AUSTIN, Texas—The University of Texas at Austin will prioritize the completion of fire and life safety improvements and critical building projects already under way in allocating its limited capital resources over the next three years, President Larry R. Faulkner said today (July 29).
“The university’s ability to financially deal with these issues was substantially impaired as a result of the Texas attorney general’s decision that voided the university’s proposed infrastructure charge,” Faulkner said.
In addition, he said the university will have significantly less financial resources to commit to the critical repair and renovation of existing buildings over the next three years.
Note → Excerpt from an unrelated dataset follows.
First-principles data

| crystal | space group | case | functional | remark | p-projected spin magnetization within the atom's PAW sphere [electrons] |
|---|---|---|---|---|---|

“We anticipate spending what we have historically spent, about $13 million annually, in contrast to what we anticipate we need to spend annually to maintain our buildings, which is in the range of $30-35 million,” Faulkner said. “This means our list of repair and renovation projects deferred to future years will grow well beyond our means to financially deal with them, given our present financial outlook.
“We have reduced our capital and repair and renovation projects to absolutely what must be done.”
Faulkner outlined a $137 million capital budget that included:
- $23 million to address fire and life safety issues in the Frank C. Erwin Center, Austin’s largest indoor public venue, and other campus buildings;
- $21 million to complete a wet laboratory science building already under construction;
- $35 million to renovate a wing of the Experimental Science Building to provide space for research in nanoscience and repair serious water control problems;
- $28 million for construction of the Jack S. Blanton Museum of Art which was displaced by the Harry Ransom Humanities Research Center collections; and
- $30 million for the first-phase renovation of the Benedict, Mezes and Batts buildings, some of the university’s oldest in the center of campus.
The capital and repair and renovation projects will be funded principally from bonding designated tuition, which is expected to generate about $92 million of the total need. The university will also commit about $28 million of business contingency funds to these projects over the next three years. In addition, the annual repair and renovations budget of about $13 million per year will include $4 million per year from contingency funds. The total impact on contingency funds over the next three years is more than $40 million.
“Committing university contingency funds and bonding designated tuition more so than we have historically been comfortable with will severely limit the university’s future financial flexibility,” Faulkner said, “because bonding ties up these funds for 20 years and our contingency funds have been our safety net for use in case of a catastrophic event on campus, such as fire or flooding.”
Texas Attorney General John Cornyn ruled on July 9 the university’s proposed student infrastructure charge could not be levied to the extent that it duplicated a building use fee first introduced in 1969. The university, noting it would be difficult to clearly define the differences between repair and renovation projects and capital projects, said on July 16 it would not seek to redefine the charge.